Coming into work this morning, I was once again faced with the annoying problem of having absolutely no work to do. In cases like this, I enjoy digging into my arsenal of time-wasting websites with a particular favorite being psdiasters.com. If you have never visited this site, it’s a must for both designers/production artists and just anybody who enjoy looking at mass amounts of fail; contributors submit ads, images, and articles from all over the world depicting photoshop debacles ranging from subtle inconsistencies to “HOLY FUCK HOW WAS THIS PUBLISHED!?”

And while insanely funny and addictive to look at, I’m not here to just discuss absurdities in the publishing industry. In perusing the site, I’ve always noticed many of the submitted images are of botched female models attributed to artists “tweaking” them to look more skinny and glamorous, and while I could possibly see the reasoning for it if it was a size 10 “I-just-ate-a-Big-Mac-before-this-photoshoot” sort-of model, it’s always bristled my back when I see the many instances of taking already thin women and sucking them in even more.

 

 

 

 

 

 

 

 

 

 

 

 

 

 

 

 

 

 

 

 

 

 

Above is the perfect example of photoshop “touchups” that have led to today’s cultural issues on female body image and self-esteem. The result of taking in the entire body several inches is not only freakish in proportion to her arms, shoulders, and face, it gives us a strange definition of beauty and one that isn’t even humanly possible. I mean seriously, does anyone REALLY find small bodyframes with gorilla arms appealing??

 

 

 

Here at Cosmo, we like our women ribless and structurally questionable…

Kidding aside, it’s these subtle (or to me, not-so-subtle) changes that piss me off the most. In the above two examples women are transformed into radically different shapes that give us an unnatural understanding of female proportions.

In the first one, you’ll notice the natural ratio between her hips and waist as well as the proportion of her hips to her head. Our society’s obsession with the notion that women should be both skinny AND hourglass-shaped (w/o her hips being larger then her shoulder length of course!) is a notion built entirely on media fantasy and has never reflected a real woman’s body. It’s almost like they would rather create images that conform to a formulaic outcome then actually consider the natural-ness of the image.

Here’s my hypothetical checklist I believe every magazine production artist to own:

Small wrists? Check.

Filled out chest? Check.

Huge contour of the waist? Check.

Hip size same as shoulder size? Super Check.

Even in cases where current trends favor the “bootylicious” body, (as demonstrated in the second image) you’ll see that it’s the waist that is brought unnaturally in, rather then actually adding and rounding out the butt. This is once again purporting the idea that the ideal woman is both extremely skinny and extremely curvy.

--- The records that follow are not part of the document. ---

* Mn3Pd8 (space group C2/m), neutral Mn vacancy, Mn-rich: ML-r2SCAN meta-GGA energy of formation 2.51 eV
* Au2WTe4 (space group I-43m), neutral Au vacancy, Au-rich: ML-r2SCAN meta-GGA energy of formation 0.74 eV
* K5Zr2CuO11 (space group P1), neutral O vacancy, O-rich: ML-r2SCAN meta-GGA energy of formation 0.03 eV
* Ba₃Sc₂Pd₂As₂O₅ (space group I4/mmm, no. 139), neutral vacant arsenic site (Va_{As}), arsenic chemical potential at its upper limit: ML-r2SCAN meta-GGA energy of formation 2.02 eV
* Ba₁₀As₂S₇ (space group C2/m, no. 12), neutral vacant sulfur site (Va_{S}), sulfur chemical potential at its upper limit: ML-r2SCAN meta-GGA energy of formation 5.01 eV
* Y₃Hg₃Mo₆Rh₂ (space group Cmc2₁, no. 36), neutral vacant molybdenum site (Va_{Mo}), molybdenum chemical potential at its upper limit: ML-r2SCAN meta-GGA energy of formation 1.71 eV
* Cu2SiSb3 (space group Cc), neutral Sb vacancy, Sb-rich: ML-r2SCAN meta-GGA energy of formation 1.28 eV
* TiIrGe (space group Pnma, no. 62), neutral vacant iridium site (Va_{Ir}), iridium chemical potential at its upper limit: ML-r2SCAN meta-GGA energy of formation 1.85 eV
* SrZn₂N₂ (space group I4/mcm, no. 140), neutral vacant nitrogen site (Va_{N}), nitrogen chemical potential at its upper limit: ML-r2SCAN meta-GGA energy of formation 1.59 eV
* V₂Se (space group C2/m, no. 12), neutral vacant selenium site (Va_{Se}), selenium chemical potential at its upper limit: ML-r2SCAN meta-GGA energy of formation 3.72 eV
* CaYIn₆ (space group P4/mmm, no. 123), neutral vacant yttrium site (Va_{Y}), yttrium chemical potential at its upper limit: ML-r2SCAN meta-GGA energy of formation 2.35 eV
* KNa₂TlCl₆ (space group R3, no. 146), neutral vacant chlorine site (Va_{Cl}), chlorine chemical potential at its upper limit: ML-r2SCAN+rVV10 energy of formation 2.08 eV
* C₁₁H₁₂O₂S₂ (space group P2₁, no. 4), neutral vacant oxygen site (Va_{O}), oxygen chemical potential at its upper limit: ML-r2SCAN+rVV10 energy of formation 2.37 eV
* ErY2VO6 (space group P-1), neutral O vacancy, O-rich: ML-r2SCAN meta-GGA energy of formation 6.28 eV
* sodium aluminate (space group P6₃/mmc, no. 194), neutral vacant sodium site (Va_{Na}), sodium chemical potential at its upper limit: ML-r2SCAN meta-GGA energy of formation 4.39 eV
* PbCu₂SiS₄ (space group P3₂21, no. 154), neutral vacant lead site (Va_{Pb}), lead chemical potential at its upper limit: ML-r2SCAN meta-GGA energy of formation 2.03 eV
* TiSi₂O₆ (space group Pmn2₁, no. 31), neutral vacant oxygen site (Va_{O}), oxygen chemical potential at its upper limit: ML-r2SCAN meta-GGA energy of formation 5.41 eV
* Ca₂Bi₆Pb₅S₁₆ (space group P1, no. 1), neutral vacant sulfur site (Va_{S}), sulfur chemical potential at its upper limit: ML-HSE06+D3 energy of formation 1.80 eV
* Sc₂GeN (space group P6₃/mmc, no. 194), neutral vacant nitrogen site (Va_{N}), nitrogen chemical potential at its upper limit: ML-r2SCAN meta-GGA energy of formation 5.16 eV
* Ca₂Zr₁₀Al₅Fe₁₂Os (space group P-6m2, no. 187), neutral vacant zirconium site (Va_{Zr}), zirconium chemical potential at its upper limit: ML-r2SCAN meta-GGA energy of formation 2.76 eV
* In₄SnO₄ (space group Pa-3, no. 205), neutral vacant oxygen site (Va_{O}), oxygen chemical potential at its upper limit: ML-r2SCAN+rVV10 energy of formation 3.52 eV
* SrMo₂Si₂C (space group P4/mmm, no. 123), neutral vacant carbon site (Va_{C}), carbon chemical potential at its upper limit: ML-r2SCAN meta-GGA energy of formation 0.89 eV
* Li₁₈CaMg₂Th₆Zr₆N₂₄ (space group P-3m1, no. 164), neutral vacant nitrogen site (Va_{N}), nitrogen chemical potential at its upper limit: ML-r2SCAN meta-GGA energy of formation 3.90 eV
* TlHo₅Te₄ (space group I4/m, no. 87), neutral vacant tellurium site (Va_{Te}), tellurium chemical potential at its upper limit: ML-r2SCAN meta-GGA energy of formation 4.19 eV
* Ti₄LiN₂ (space group Cmcm, no. 63), neutral vacant nitrogen site (Va_{N}), nitrogen chemical potential at its upper limit: ML-r2SCAN meta-GGA energy of formation 4.61 eV
* Ba₃TiO₆ (space group Imma, no. 74), neutral vacant oxygen site (Va_{O}), oxygen chemical potential at its upper limit: ML-r2SCAN meta-GGA energy of formation 0.09 eV
* Ca2SiSnTe6 (space group Pm), neutral Te vacancy, Te-rich: ML-r2SCAN+rVV10 energy of formation 0.69 eV
* Mn₃Se₄ (space group Immm, no. 71), neutral vacant manganese site (Va_{Mn}), manganese chemical potential at its upper limit: ML-r2SCAN meta-GGA energy of formation 2.32 eV
* NaLi3Sb4O12 (space group Im-3), neutral O vacancy, O-rich: ML-r2SCAN meta-GGA energy of formation 3.72 eV
* yttrium selenite (space group P-1, no. 2), neutral vacant oxygen site (Va_{O}), oxygen chemical potential at its upper limit: ML-r2SCAN meta-GGA energy of formation 2.57 eV
* Fe5Co6Ge (space group P-3m1), neutral Co vacancy, Co-rich: ML-r2SCAN meta-GGA energy of formation 1.54 eV
* Li₂ZnBe₂O₄ (space group Cm, no. 8), neutral vacant beryllium site (Va_{Be}), beryllium chemical potential at its upper limit: ML-r2SCAN meta-GGA energy of formation 7.71 eV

The saddest part about this trend is that the result not only conditions women into developing body insecurities and possible eating disorders, it’s affecting our society entirely! Consider this study that found that men are more likely to overestimate the weight of women – so that to be skinny is to be normal and to be normal is to be overweight. Overall the study found that both men and women are judging women (even girls) with a much stringent standard of what is healthy (and for all intensive purposes) what is beautiful.

As a current production artist, I can completely understand the seemingly menial job we can do. Tight deadlines, fast turnovers, and pressure to approve work quickly leads to the sort of disasters posted on psdiasters in the first place. But even as production artists, it’s still possible to conduct a conversation in the creation of warped disfigured images. In fact, it’s that sort of talking point that can be so beneficial to change! While pointing out the role that distorted photoshopping plays in our society, the fact is that agencies don’t really care – but by framing is as an issue of aesthetics (“her waist looks really weird, I don’t think we need to bring it in so far”) it contextulizes the issue in a way that directly matters to the supervisor. Because no one wants to create the next Ralph Lauren fo paux.